Tell us how you got started in your craft?
I’ve been writing songs since I was about 5 years old, you could always find me creating rhymes or performing to anyone who would listen. I guess that love never left me and I stuck at it, continued to write songs and began the never-ending process of discovering who I wanted to be as an artist. Although it’s been a lifelong thing it really took on a new life for me when I moved to London, I was able to connect with other bands and really started to see the business side of the craft. The Roundhouse was an amazing place for me during this time, I was able to use the studios there and take time to find a sound. My parents have really had the biggest influence on me getting into music, it’s always been a huge focal point in our home and they have allowed me the space and freedom to experiment as I was growing up. I was brought up on an eclectic mix of genres/bands and I have very fond memories of spending hours sifting through their record/cd collection. My dad plays bass so I have always been around instruments and wanted to learn for myself so tried guitar, the cornet and piano as well as singing lessons. I now write the bare bones of our Kid Cupid songs on the piano and we then take them into the studio to work on with the guys. My writing style and voice have evolved a lot of the years, it’s always funny (and sometimes painful!) to listen back to old songs and see just what a journey I’ve been on but look on it all as small stepping stones.
Tell us why feminism is important to you and how it influences your work?
I’ve grown up with the most amazing role model in my mum, who has instilled great values and whose strength continues to inspire me every day. To have that kind of grounding from a young age has really shaped the woman I am becoming. I have never felt lesser and have always been lucky enough to have an open dialogue with the role models in my life about these issues.

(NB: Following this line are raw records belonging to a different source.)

Calculated properties

compound & space group & system & method & remark & result \\
\hline
bare Si(001)-2×1 & - & band of the Si-C stretch of CH3 bonded to Si (mixed with the wag of SiH2 bonded to C and Ge; one mode per cell) at the reacting site after the step SiH3CH3(g) → SiH2CH3* + H* (at neighbouring atoms of two dimers in one row (bare Ge and bare Ge)), in-plane cell area of 2.4 nm² & DFT-PBEsol & the product may have lower forms & harmonic wavenumber 693 cm-1 \\
tetragonal LaIrP & I4$_1$md & crystal structure from r2SCAN & r2SCAN with spin–orbit coupling & - & mean Fermi velocity 3.63 ×10⁵ m/s \\
cubic elemental tantalum (Ta) & Im-3m & interstitial hydrogen diffusion, path: the lowest for long-range travel & DFT-PBEsol & this method missed its lab check & migration barrier at a hydrostatic volume change of -1.5% 0.186 eV; migration barrier at a hydrostatic volume change of +1.5% 0.182 eV; migration barrier at -2% biaxial strain in the (110) plane in the most favourable orientation 0.170 eV; migration barrier at +2% biaxial strain in the (110) plane in the most favourable orientation 0.120 eV; migration barrier at -1% strain under uniaxial stress along [100] in the most favourable orientation 0.176 eV; migration barrier at +1% strain under uniaxial stress along [100] in the most favourable orientation 0.165 eV \\
alpha-aluminium oxide & - & oxygen vacancy complexed with a silicon-for-aluminum substitution ($\mathrm{V_{O}}$–$\mathrm{Si_{Al}}$), charge -2, spin 1/2, about C1 symmetry, nucleus: O with 3 Al at 1.76 to 1.83 Å, 2.74 Å from the atom with the most spin & DFT-HSE06 & - & isotropic ¹⁷O hyperfine coupling a -57.6 MHz; axial ¹⁷O hyperfine coupling b (A∥ = a + 2b) -7.41 MHz; quadrupole coupling eQVzz/h of ¹⁷O 3.05 MHz; field-gradient asymmetry η 0.58; net spin on the atom (in its Voronoi cell) 0.066 electrons; net s spin on the atom (in its PAW sphere) 0.006 electrons \\
O vacancy near the interface of orthorhombic Hf$_{0.5}$Zr$_{0.5}$O$_2$(100) on amorphous Al$_2$O$_3$ & - & 0.0 Å into the amorphous Al2O3 from interface 1, total charge 0, reaction: among the atoms of the O vacancy + H2, a step that breaks Al-H and Al-H and forms Zr-H and Hf-H & DFT-HSE06 & one path at one site in one model; the products have a lower arrangement; not checked against measurements & reaction energy (final less initial state) 0.13 eV \\
cubic copper (Cu) & Fm-3m & suspended (111)-oriented film, 0.62 nm in thickness,, slab of 3 atomic layers, ordered O adlayer (9 atoms/nm²) on the top surface, 300 K, transport along [10-1] & DFT-r2SCAN & not checked against measurements; magnetic here, unlike the bulk, perhaps spuriously; functionals differ widely on its moments & ballistic conductance per width 5.34 G₀/nm; ballistic conductance per cross-sectional area 0.669 ×10¹⁵ S/m²; ratio to the bulk's ballistic conductance per area 0.569; ratio to the bulk's conductivity (at the same constant relaxation time) 0.336; share of the ballistic conductance in the majority spin channel 54 %; ratio to the clean film's ballistic conductance (along the same crystal direction) 0.513 \\
a free-standing (101) film of 6 cation layers cut from polar orthorhombic (Pca21) ZrO2 & - & polar axis c, with 1 × (OH⁻ added on the positive face and H⁺ added on the negative face) per 37 Å² cell & r2SCAN+rVV10 & not checked against measurements & mean cation Bader charge in cation layer 1 (counted from the polarization's positive face) 2.62 e; mean cation Bader charge in cation layer 2 (counted from the polarization's positive face) 2.66 e; mean cation Bader charge in cation layer 3 (counted from the polarization's positive face) 2.68 e; mean cation Bader charge in cation layer 4 (counted from the polarization's positive face) 2.68 e; mean cation Bader charge in cation layer 5 (counted from the polarization's positive face) 2.68 e; mean cation Bader charge in cation layer 6 (counted from the polarization's positive face) 2.61 e \\
OH on Co/Si-terminated CoSi$_2$(110) & - & - & rev-vdW-DF2 & this method missed its lab check & formation energy (against H2O(g) and H2(g)) -1.02 eV \\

- bond scission of adsorbed CHF₃ that gives CF₃* and H* on rhodium (111): RPBE//rev-vdW-DF2 (remark: not checked against measurements) reaction energy (each species adsorbed separately) 0.14 eV
- first transition state in the aqueous cleavage of the Si-Si bond of SiF-Si at a corner of a ten-atom cage cut from silicon and capped with H, as on a (111) face (a cluster model of silicon) by HF, 3 further explicit waters, etchant at 1 mol/L, associative path; at this point: Si-F forms and 2 H transfers: B3LYP-D4/C-PCM Si-Si distance (bond to the leaving group) 2.353 Å, magnitude of the imaginary frequency 365 cm-1, Si-F distance (forming bond) 1.947 Å, angle between the forming bond and the bond to the leaving group 87 degrees
- β-silicon nitride (P6₃/m), N antisite on the Si site, charge 0, spin 1/2, about C1 symmetry, nucleus: Si with 4 N at 1.71 to 1.85 Å, 2.99 Å from the atom with the most spin: r2SCAN on HSE06 geometries net spin on the atom (in its Voronoi cell) 0.011 electrons
- Cu (copper) (Fm-3m), atomic F adsorbate on the (100)-oriented surface, stepped (9 -1 1) surface without reconstruction, 11.4 Å terraces, step edges parallel to [011], one F for every 7.6 Å of step, at the terrace center and 1-fold coordinated by terrace Cu: PBEsol height above the unrelaxed terrace 1.86 Å, shortest F-Cu distance 1.82 Å
- RhSi (rhodium silicide) (P2₁3), unsupported nanowire of diameter 0.59 nm with its axis along [100], made, 10 atoms per unit cell, composition Rh₅Si₅: r2SCAN (remark: partly reconstructed from the ideal cut) density of states at the Fermi level 0.0931 states/(eV atom)
- aqueous-phase ligand exchange [Ga(C₂H₃O₂)(H₂O)₅]²⁺ + C₂H₃O₂⁻ → [Ga(C₂H₃O₂)₂(H₂O)₄]⁺ + H₂O, ligand, in any protonation state: acetate: ωB97M-V/SMD//B3LYP-D4 with 12 explicit outer waters plus a DLPNO-CCSD(T) correction found without them (remark: the same calculation in ωB97M-V/SMD missed its lab check; the method's mean absolute error on like measurements is 2.3 log units; a structure keeps a stray imaginary mode) log10 of the binding constant at 25 °C 4.2
- H-covered Si(110), reaction Si3H8(g) + H* → Si2H5* + SiH4(g) (exchange with a surface group; the molecule's Si atom gives one of its own H atoms to the leaving group, and takes the surface's) at a surface Si atom, 1.25 nm² cell: ωB97M-V//r2SCAN+rVV10 (remark: not checked against measurements) activation barrier (from the adsorbed state) 1.73 eV, transition-state energy (relative to the separated reactants) 1.31 eV, reverse barrier (from the adsorbed products) 1.80 eV, overall barrier (largest rise from any state to a later one, desorption included) 1.73 eV
- monoclinic hafnia (P2₁/c), Te at the O position, O site in a shell of 3 Hf, mean radius 2.08 Å, charge states +3 and +2 with net moments of 1 μB and 0 μB respectively, the +3 state being metastable: HSE06 + one-dimensional multiphonon theory (remark: it has rearranged away from the named sites; one charge is never the lowest (negative U); the host also self-traps holes; the repulsion is overstated; depends on where the coupling is taken; such values missed their lab check badly, and real capture can be far faster) direct multiphonon capture cross-section at 300 K (hole capture at charge +2) 4.2e-23 cm², direct multiphonon capture cross-section at 450 K (hole capture at charge +2) 6.2e-22 cm², direct multiphonon capture coefficient at 300 K (hole capture at charge +2) 2.8e-16 cm³/s, activation energy of the capture cross-section near 300 K (hole capture at charge +2) 0.17 eV
- reaction Ru(tmm)(CO)3* → Ru(tmm)(CO)2* + CO* on Ru(0001) precovered with 1.9 tmm per nm², 1.59 nm² cell, tmm: trimethylenemethane: RPBE//rev-vdW-DF2 (remark: the clean surface's value is doubtful) energy of the transition state less that on the clean surface, both relative to the gas 0.65 eV
- a-SiO₂ (4.1 OH/nm²), surface O atom (bonded to Si; accepting an H bond from N, accepting an H bond from O; 0.4 Å below the adsorbate-free surface's top heavy atom) beside reacted HNEtMe (turned into C3H10N (with H from the slab, with no bond to the surface)), adsorbed at a surface density of 0.69 × 10¹⁴ per cm²: r2SCAN on r2SCAN+rVV10 geometries (remark: one small patch, and a learned potential made the glass; the surface is metastable, as it has a lower form; other products may be lower) Bader charge of O (ground state) -1.52 e, Bader charge of O (with the core hole, counting its charge) -0.84 e
- [Si(OH)₃(BH₃)]⁻ + H₂O₂ → [Si(OH)₃(OBH₃)]⁻ + H₂O (in water), undissociated solutes at 1 mol L⁻¹ in pure water, no explicit solvent molecules: r2SCAN-D4/SMD//B3LYP-D4 (remark: checked against only a few measurements) Gibbs energy of reaction at 25 °C -479.8 kJ/mol
- free-standing (010) slab of nonpolar orthorhombic (Pbcn) ZrO₂ with 6 cation layers, hkl relative to a 5.0 Å × 5.6 Å × 5.2 Å cell, unpassivated: r2SCAN on r2SCAN+rVV10 geometries (remark: not checked against measurements; the Pbcn crystal isn't quite a minimum; the film left that phase as it relaxed, and what it became depends on the search) excess energy per surface area (mean of both faces, relative to the crystal) 1.263 J/m², energy relative to the bulk monoclinic (P21/c) phase 468.2 meV per cation, magnitude of the difference between its faces' vacuum levels 0.00 eV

However, unfortunately I have experienced inequality as a woman repeatedly over the years. To feel like you matter, what you’re doing is valid and to feel like you’re being treated as an equal is so important and a basic human right. The music industry is tough for everyone trying to get heard but on top of that there’s also the fact it also still feels male dominated. I still come across the notion that women should be writing a certain way, creating a certain style of music or are simply seen as simply the ‘face’ of the band. I actually still have people who are surprised when I say I’ve written the songs. It’s my job as an artist to challenge this. We have to learn to take up more space and be comfortable doing so, saying I’m here and I’m not going anywhere! It influences every part of my work really, I’m so affected by my environment and experiences that it pours out into the songs, especially in this new EP. It’s a powerful thing to feel so much emotion but to be able to channel it into something really creative. However, that is also a very vulnerable place to put yourself, so having a strong female role model has really helped rise to the challenge. I’m also a huge believer in energy - women are so powerful, and I’m actually reading a book called ‘Women who Run with the Wolves’ by Clarissa Estes and it’s very inspiring, all about harnessing and recognising that energy.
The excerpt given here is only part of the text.